To integrate frontier with Requests library, there is a RequestsFrontierManager class available.

This class is just a simple FrontierManager wrapper that uses Requests objects (Request/Response) and converts them from and to frontier ones for you.

Use it in the same way that FrontierManager, initialize it with your settings and use Requests Request and Response objects. get_next_requests method will return a Requests Request object.

An example:

import re

import requests

from urlparse import urljoin

from frontera.contrib.requests.manager import RequestsFrontierManager
from frontera import Settings

SETTINGS = Settings()
SETTINGS.BACKEND = 'frontera.contrib.backends.memory.FIFO'
SETTINGS.LOGGING_MANAGER_ENABLED = True
SETTINGS.LOGGING_BACKEND_ENABLED = True
SETTINGS.MAX_REQUESTS = 100
SETTINGS.MAX_NEXT_REQUESTS = 10

SEEDS = [
    'http://www.imdb.com',
]

LINK_RE = re.compile(r'href="(.*?)"')


def extract_page_links(response):
    return [urljoin(response.url, link) for link in LINK_RE.findall(response.text)]

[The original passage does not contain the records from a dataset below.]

Computed values

PBEsol ΔSCF on r²SCAN+rVV10 geometries gives a C atom (bonded to 3 H and C; C-C 1.49 Å) of intact adsorbed acetone on amorphous Al2O3 with 7.2 OH per nm² (coverage 0.90 per nm²) (remark: one small patch, and a learned potential made the glass; the surface is metastable, as it has a lower form) a C 1s binding energy (referenced to the vacuum level of the adsorbate-free surface, calibrated to one measured line) of 291.46 eV.
r²SCAN ΔSCF on r²SCAN+rVV10 geometries gives a C atom (bonded to 2 O and C) of intact adsorbed EtCOOH on amorphous HfO2 with 6.7 OH per nm² (coverage 0.84 per nm²) (remark: its lab check passed, but had no case like this; one small patch, and a learned potential made the glass; less sure, as electrons probably drifted into a level that the hole pulls down) a C 1s binding energy (referenced to the vacuum level of the adsorbate-free surface, calibrated to one measured line) of 293.77 eV.
HSE06 ΔSCF on r²SCAN+rVV10 geometries predicts that a C atom (in a molecule with no bond to the surface; bonded to 3 H and C) of intact adsorbed EtOH on hydroxylated α-cristobalite SiO2(101) (single silanols, 4.9 OH/nm²) (coverage = 0.61/nm2) (remark: its lab check passed, but had no case like this) has a C 1s binding energy (referenced to the vacuum level of the adsorbate-free surface, calibrated to one measured line) of 290.92 eV.
r²SCAN ΔSCF on r²SCAN+rVV10 geometries predicts that a C atom (in CH3; bonded to 3 H, and to 2 Ir of the surface) of reacted BMe3 (split into C2H6B (on Ir) and CH3 (on Ir)) on bare (111)-oriented iridium surface (coverage = 0.98/nm2) (remark: its lab check passed, but had no case like this; other products may be lower) has a C 1s core-electron binding energy (CEBE) from EF on a scale anchored to one measured line of 283.99 eV.
PBEsol ΔSCF on r²SCAN+rVV10 geometries predicts that a C atom (bonded to 3 H, and to Al and 2 Ni of the surface) of intact adsorbed CH3 on bare, unpassivated (110) NiAl (coverage = 1.08/nm2) (remark: its lab check passed, but had no case like this) has a C 1s core-electron binding energy (CEBE) from EF on a scale anchored to one measured line of 284.18 eV.
PBEsol ΔSCF on r²SCAN+rVV10 geometries predicts that a C atom (in C2H6Al; bonded to 3 H and Al, and to Al of the surface) of reacted AlMe2Cl (split into C2H6Al (on Al and F) and Cl (on Al)) on (0001)-oriented AlN with three-quarters of a monolayer of fluorine atoms, referenced to the topmost aluminum layer (coverage = 1.00/nm2) (remark: its lab check passed, but had no case like this; the slab has an unscreened polarization field; the slab's own field lowers the top's lines by roughly 0.55 eV against the substrate's; other products may be lower) has a C 1s binding energy (referenced to the vacuum level of the adsorbate-free surface, calibrated to one measured line) of 290.45 eV.
PBEsol ΔSCF on r²SCAN+rVV10 geometries predicts that a C atom (bonded to 3 H and Al; one of 2 alike) of intact adsorbed AlMe2(OiPr) on Ru(0001) with a quarter monolayer of atomic oxygen adsorbed at hcp hollows in a (2×2) arrangement (coverage = 0.99/nm2) (remark: its lab check passed, but had no case like this) has a C 1s core-electron binding energy (CEBE) from EF on a scale anchored to one measured line of 282.78 eV.
r²SCAN ΔSCF on r²SCAN+rVV10 geometries gives a C atom (in CO; bonded to O, and to Ru of the surface) of reacted COS (split into CO (on Ru) and S (on Al and Ru)) on bare, unpassivated (110) RuAl (coverage = 1.00/nm2) (remark: its lab check passed, but had no case like this; other products may be lower) a C 1s core-electron binding energy (CEBE) from EF on a scale anchored to one measured line of 285.65 eV.
PBEsol ΔSCF on r²SCAN+rVV10 geometries predicts that a C atom (bonded to 3 H and O) of intact adsorbed SiMe3(OMe) on Mo(110) slab with a p(2×1) array of O adatoms in threefold-coordinated hollows (½ monolayer) (coverage = 0.89/nm2) (remark: its lab check passed, but had no case like this; at best metastable, as a reacted form is lower) has a C 1s core-electron binding energy (CEBE) from EF on a scale anchored to one measured line of 286.04 eV.
r²SCAN ΔSCF on r²SCAN+rVV10 geometries predicts that a C atom (in C8H24N4Ta; bonded to 3 H and N, and to W of the surface) of reacted Ta(NMe2)5 (split into C8H24N4Ta (on W) and C2H6N (on W)) on bare (110)-oriented tungsten surface (coverage = 0.88/nm2) (remark: its lab check passed, but had no case like this; other products may be lower) has a C 1s core-electron binding energy (CEBE) from EF on a scale anchored to one measured line of 285.40 eV.
RPBE ΔSCF on r²SCAN+rVV10 geometries predicts that a C atom (in CH3In; bonded to 3 H and In) of reacted InMe3 (split into CH3In (on Cu) and 2 × CH3 (on Cu)) on bare (111)-oriented copper surface (coverage = 1.14/nm2) (remark: its lab check passed, but had no case like this; other products may be lower; the hole is probably overscreened in this small cell; a charge-transfer final state, so the main line may lie higher) has a C 1s core-electron binding energy (CEBE) from EF on a scale anchored to one measured line of 284.01 eV.
PBEsol ΔSCF on r²SCAN+rVV10 geometries gives a C atom (in C8H25HfN4; bonded to 3 H and N; one of 8 alike) of reacted Hf(NMe2)4 (turned into C8H25HfN4 (with H from the slab, on O and Ti)) on hydroxylated (001) face of anatase-phase TiO2 bearing 4.7 terminal OH groups per square nanometer (coverage = 0.78/nm2) (remark: its lab check passed, but had no case like this; the real surface's full reconstruction is left out; other products may be lower) a C 1s binding energy (referenced to the vacuum level of the adsorbate-free surface, calibrated to one measured line) of 290.59 eV.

if __name__ == '__main__':

    frontier = RequestsFrontierManager(SETTINGS)
    frontier.add_seeds([requests.Request(url=url) for url in SEEDS])
    while True:
        next_requests = frontier.get_next_requests()
        if not next_requests:
            break
        for request in next_requests:
                try:
                    response = requests.get(request.url)
                    links = [requests.Request(url=url) for url in extract_page_links(response)]
                    frontier.page_crawled(response=response, links=links)
                except requests.RequestException, e:
                    error_code = type(e).__name__
                    frontier.request_error(request, error_code)